A team of researchers, led by Prof. Yan Wensheng at the University of Science and Technology of China (USTC), has put forth a groundbreaking approach to catalyst design that aims to optimize urea electrosynthesis. Their study, published in Angewandte Chemie International Edition, focuses on a doping engineering strategy that overcomes the limitations associated with traditional catalysts, specifically concerning the scaling relationship of intermediate binding.

The innovative catalyst developed by the researchers features two distinct active sites. These sites serve as independent reaction centers for various functional groups, effectively streamlining the multiple essential stages required in the urea synthesis process. This dual-site design not only breaks the constraints of conventional single-site catalysts but also provides new opportunities to enhance both catalytic activity and selectivity.

Throughout their experiments, the researchers crafted a series of SrRuO3 catalysts with varying cobalt (Co) concentrations to determine the most effective catalytic performance. Among these, the SrCo0.39Ru0.61O3-δ catalyst stood out due to its remarkable activity and selectivity for the urea synthesis reaction.

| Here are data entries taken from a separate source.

Estimates, from a fitted model

# ML-estimated band gap energy [electronvolts]; ML-estimated enthalpy of formation [eV/atom]
MnSr0.75Al1.25O4 | 2.27 -2.9
CsIn0.94Ga0.06Te2 | 1.95 -0.8
Mo0.82Ta0.18WS4 | 1.84 -0.9
BaAl4As4S | 1.79 -0.9
Br2 Cu1 Ni2 O2 | 1.74 -0.9
Al0.13Ga1.87O3 | 5.07 -2.3
Cu2 Ge1 O4 Sr1 | 2.26 -1.8
K1 Mg1 S3 Yb1 | 2.69 -1.9
AgZn1.8Cd0.2AlSe4 | 2.33 -0.77
Sb0.5Bi0.5In3S6 | 1.70 -0.58
Au2Se2.3S0.7 | 1.06 0.00
Ga0.8Sb1.2Se0.15 | 0.63 -0.24
Ba0.97Pb0.03O (#166) | 3.85 -2.8
Sn0.85Ti0.15O2 | 3.84 -2.1
CsTi0.92W1.08O6 | 3.19 -2.6
Sb2Te2.64S0.36 | 0.38 -0.14
Co2.8Ni0.2S4 | 0.27 -0.54
C4 Co1 K1 S4 | 2.98 -0.08
Ba5Zn0.1Cd0.9Ga6Se15 | 2.55 -1.4
Bi0.9Dy0.1VO4 | 2.66 -2.1
RbNbGe2O7 | 4.09 -2.3
Li0.9Na0.1VGe2O6 | 2.59 -2.2
Sc0.86Sb1.14Se3 | 0.93 -0.9
Dy0.05Bi0.95F3 (R-3) | 4.47 -2.4
Bi1 Gd1 Se3 | 0.57 -1.2
Zn0.4Mg0.6Ga2O4 | 4.84 -2.4
F2 Lu1 Na1 S6 | 2.44 -1.4
Li1 Te4 Tl2 V1 | 0.63 -0.44
Li2Ga2ZrS6 | 2.65 -1.3
BaAg2Ge0.3Sn0.7Se4 | 1.44 -0.8
Ca1 O7 P2 Rb2 | 7.25 -2.8
Ga4AsSe3 | 1.76 -0.74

Advanced characterization techniques such as X-ray absorption spectroscopy (XAS) and high-angle annular dark-field scanning transmission electron microscopy (HAADF-STEM) revealed that cobalt ions occupy specific positions within the catalyst’s structure. The incorporation of Co was found to enhance the presence of oxygen vacancies and increase the density of 4d electron states associated with ruthenium (Ru). Additionally, XAS and SR-FTIR analyses indicated that both Co and Ru sites played pivotal roles as active centers in the formation of critical intermediates, specifically *CO and *NH2.

The research further identified that the presence of oxygen vacancies actively regulates the electronic configurations of Co and Ru, leading to a reduction in intermediate adsorption. This adjustment, combined with the strain induced by the Co-Ru dual site, promotes efficient C-N coupling while minimizing the formation of unwanted by-products.

This study offers new perspectives on the design of electrocatalysts singularly tailored for urea synthesis, contributing significantly to the understanding of the underlying electrocatalytic mechanisms involved.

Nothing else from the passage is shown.